Directions for this task: Search the entries for the word "potential" and report each line that has it.

Recorded information:
★ ★ ★ ★ ★
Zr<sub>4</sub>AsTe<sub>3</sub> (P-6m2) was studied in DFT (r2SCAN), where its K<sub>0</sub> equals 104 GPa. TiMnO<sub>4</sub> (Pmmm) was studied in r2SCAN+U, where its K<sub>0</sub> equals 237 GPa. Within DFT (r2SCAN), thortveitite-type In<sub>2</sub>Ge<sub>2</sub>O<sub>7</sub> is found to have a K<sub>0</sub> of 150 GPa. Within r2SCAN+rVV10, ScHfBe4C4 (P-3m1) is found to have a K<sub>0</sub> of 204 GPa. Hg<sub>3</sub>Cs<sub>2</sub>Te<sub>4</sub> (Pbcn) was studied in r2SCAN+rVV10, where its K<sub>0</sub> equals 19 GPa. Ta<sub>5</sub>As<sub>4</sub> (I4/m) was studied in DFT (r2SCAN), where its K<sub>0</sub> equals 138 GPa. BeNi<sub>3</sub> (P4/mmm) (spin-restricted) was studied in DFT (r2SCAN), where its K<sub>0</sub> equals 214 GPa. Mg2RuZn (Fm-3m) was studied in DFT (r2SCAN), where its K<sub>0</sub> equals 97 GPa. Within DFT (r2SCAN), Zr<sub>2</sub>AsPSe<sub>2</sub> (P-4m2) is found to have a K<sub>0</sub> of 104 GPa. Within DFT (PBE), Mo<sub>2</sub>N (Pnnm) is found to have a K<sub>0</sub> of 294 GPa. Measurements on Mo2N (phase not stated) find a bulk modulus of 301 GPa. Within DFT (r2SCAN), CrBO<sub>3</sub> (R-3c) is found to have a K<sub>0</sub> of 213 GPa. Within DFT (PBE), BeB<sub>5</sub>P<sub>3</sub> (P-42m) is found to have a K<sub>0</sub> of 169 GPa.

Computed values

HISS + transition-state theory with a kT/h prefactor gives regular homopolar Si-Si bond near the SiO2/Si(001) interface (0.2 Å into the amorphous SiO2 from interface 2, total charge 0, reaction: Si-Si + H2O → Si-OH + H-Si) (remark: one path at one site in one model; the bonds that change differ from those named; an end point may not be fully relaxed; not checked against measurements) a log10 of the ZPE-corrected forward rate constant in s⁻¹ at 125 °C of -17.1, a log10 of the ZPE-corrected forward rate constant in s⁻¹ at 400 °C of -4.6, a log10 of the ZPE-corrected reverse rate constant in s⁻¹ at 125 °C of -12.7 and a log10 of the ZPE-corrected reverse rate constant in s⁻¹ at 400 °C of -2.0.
★ ★ ★ ★ ★
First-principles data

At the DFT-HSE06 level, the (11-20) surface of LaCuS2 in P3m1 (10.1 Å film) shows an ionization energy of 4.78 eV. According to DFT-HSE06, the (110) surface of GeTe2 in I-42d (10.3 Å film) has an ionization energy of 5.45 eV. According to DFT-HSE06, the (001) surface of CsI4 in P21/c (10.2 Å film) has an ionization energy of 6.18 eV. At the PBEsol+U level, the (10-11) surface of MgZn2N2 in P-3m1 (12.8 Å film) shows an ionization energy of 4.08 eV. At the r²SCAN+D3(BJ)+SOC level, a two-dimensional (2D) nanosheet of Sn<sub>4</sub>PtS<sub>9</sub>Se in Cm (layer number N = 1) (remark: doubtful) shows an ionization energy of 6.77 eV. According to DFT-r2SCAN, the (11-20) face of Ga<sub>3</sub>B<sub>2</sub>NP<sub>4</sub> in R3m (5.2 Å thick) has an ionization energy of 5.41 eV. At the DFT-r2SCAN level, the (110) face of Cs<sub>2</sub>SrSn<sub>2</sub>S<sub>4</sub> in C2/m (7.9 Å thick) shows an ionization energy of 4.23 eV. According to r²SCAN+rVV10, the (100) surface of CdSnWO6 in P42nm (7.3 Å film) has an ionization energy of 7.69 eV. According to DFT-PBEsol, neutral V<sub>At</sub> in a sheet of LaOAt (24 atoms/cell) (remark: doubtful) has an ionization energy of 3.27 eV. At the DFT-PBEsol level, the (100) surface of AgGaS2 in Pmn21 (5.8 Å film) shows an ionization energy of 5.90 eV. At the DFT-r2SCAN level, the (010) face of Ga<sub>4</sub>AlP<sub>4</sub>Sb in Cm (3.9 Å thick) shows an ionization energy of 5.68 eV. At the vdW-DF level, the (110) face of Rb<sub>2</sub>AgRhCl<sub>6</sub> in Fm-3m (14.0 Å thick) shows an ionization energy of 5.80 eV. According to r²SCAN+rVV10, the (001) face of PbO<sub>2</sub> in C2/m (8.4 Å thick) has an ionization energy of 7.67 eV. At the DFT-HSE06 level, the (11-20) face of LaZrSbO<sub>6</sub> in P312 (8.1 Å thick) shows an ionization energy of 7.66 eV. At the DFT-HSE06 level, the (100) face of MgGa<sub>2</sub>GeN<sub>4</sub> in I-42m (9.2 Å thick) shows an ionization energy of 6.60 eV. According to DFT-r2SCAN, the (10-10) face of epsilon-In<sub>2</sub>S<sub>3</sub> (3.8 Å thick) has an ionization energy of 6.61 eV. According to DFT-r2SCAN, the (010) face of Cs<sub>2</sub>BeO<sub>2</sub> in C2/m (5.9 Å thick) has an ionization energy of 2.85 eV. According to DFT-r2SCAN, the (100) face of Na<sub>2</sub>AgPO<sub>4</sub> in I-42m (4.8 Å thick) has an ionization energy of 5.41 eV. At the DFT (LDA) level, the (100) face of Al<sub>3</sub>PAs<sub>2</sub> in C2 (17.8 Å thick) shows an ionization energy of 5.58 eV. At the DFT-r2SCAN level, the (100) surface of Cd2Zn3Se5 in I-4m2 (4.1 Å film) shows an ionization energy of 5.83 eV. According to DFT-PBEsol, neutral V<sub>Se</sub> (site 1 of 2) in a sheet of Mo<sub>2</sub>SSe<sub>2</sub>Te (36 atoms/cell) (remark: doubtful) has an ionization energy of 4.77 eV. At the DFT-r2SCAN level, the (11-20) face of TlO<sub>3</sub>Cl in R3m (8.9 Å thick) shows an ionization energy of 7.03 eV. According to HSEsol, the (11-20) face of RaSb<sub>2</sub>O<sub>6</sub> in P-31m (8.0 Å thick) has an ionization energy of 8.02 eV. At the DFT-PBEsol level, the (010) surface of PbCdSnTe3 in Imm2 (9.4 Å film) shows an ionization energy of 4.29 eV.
★ ★ ★ ★ ★
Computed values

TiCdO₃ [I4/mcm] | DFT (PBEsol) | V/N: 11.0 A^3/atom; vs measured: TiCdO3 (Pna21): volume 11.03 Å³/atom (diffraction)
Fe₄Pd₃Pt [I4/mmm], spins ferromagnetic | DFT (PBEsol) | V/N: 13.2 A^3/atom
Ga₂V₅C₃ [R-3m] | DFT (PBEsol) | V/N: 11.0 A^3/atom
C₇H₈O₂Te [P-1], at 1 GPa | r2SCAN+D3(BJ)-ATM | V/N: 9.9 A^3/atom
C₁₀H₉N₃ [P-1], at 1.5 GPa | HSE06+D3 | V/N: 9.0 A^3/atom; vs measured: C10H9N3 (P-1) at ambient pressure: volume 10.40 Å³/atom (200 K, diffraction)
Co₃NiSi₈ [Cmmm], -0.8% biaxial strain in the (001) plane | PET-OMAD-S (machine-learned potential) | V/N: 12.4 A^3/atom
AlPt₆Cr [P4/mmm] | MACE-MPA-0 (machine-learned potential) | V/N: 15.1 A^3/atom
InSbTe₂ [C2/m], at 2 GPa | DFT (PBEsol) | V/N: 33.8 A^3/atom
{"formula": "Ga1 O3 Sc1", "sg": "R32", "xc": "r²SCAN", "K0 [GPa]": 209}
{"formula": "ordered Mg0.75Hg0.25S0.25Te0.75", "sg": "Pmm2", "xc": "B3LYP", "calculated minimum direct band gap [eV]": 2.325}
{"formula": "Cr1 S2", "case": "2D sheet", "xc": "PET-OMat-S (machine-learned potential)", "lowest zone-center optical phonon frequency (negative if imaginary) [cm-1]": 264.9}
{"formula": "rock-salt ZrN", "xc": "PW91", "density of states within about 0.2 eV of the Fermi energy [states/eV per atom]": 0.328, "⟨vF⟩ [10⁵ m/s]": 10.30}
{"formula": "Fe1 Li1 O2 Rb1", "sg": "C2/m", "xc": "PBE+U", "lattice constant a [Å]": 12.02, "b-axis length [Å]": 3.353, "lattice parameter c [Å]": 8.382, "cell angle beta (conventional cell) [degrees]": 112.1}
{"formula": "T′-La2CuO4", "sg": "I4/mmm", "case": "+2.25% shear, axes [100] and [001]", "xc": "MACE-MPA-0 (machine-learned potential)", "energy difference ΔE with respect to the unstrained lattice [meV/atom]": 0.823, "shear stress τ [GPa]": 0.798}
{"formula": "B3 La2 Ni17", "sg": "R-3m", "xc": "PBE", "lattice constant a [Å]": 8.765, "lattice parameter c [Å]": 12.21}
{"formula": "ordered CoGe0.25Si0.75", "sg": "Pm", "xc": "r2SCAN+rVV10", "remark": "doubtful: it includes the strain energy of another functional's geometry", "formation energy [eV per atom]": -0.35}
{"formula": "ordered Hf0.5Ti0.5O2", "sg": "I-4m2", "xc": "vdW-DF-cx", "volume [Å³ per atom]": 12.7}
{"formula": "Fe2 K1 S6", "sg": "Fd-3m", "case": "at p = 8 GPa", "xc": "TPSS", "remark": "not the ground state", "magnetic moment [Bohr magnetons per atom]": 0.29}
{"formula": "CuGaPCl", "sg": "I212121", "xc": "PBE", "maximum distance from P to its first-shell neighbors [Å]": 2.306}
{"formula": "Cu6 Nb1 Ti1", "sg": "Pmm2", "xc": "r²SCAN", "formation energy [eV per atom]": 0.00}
★ ★ ★ ★ ★
Written response:
Co₃NiSi₈ [Cmmm], -0.8% biaxial strain in the (001) plane | PET-OMAD-S (machine-learned potential) | V/N: 12.4 A^3/atom
AlPt₆Cr [P4/mmm] | MACE-MPA-0 (machine-learned potential) | V/N: 15.1 A^3/atom
{"formula": "Cr1 S2", "case": "2D sheet", "xc": "PET-OMat-S (machine-learned potential)", "lowest zone-center optical phonon frequency (negative if imaginary) [cm-1]": 264.9}
{"formula": "T′-La2CuO4", "sg": "I4/mmm", "case": "+2.25% shear, axes [100] and [001]", "xc": "MACE-MPA-0 (machine-learned potential)", "energy difference ΔE with respect to the unstrained lattice [meV/atom]": 0.823, "shear stress τ [GPa]": 0.798}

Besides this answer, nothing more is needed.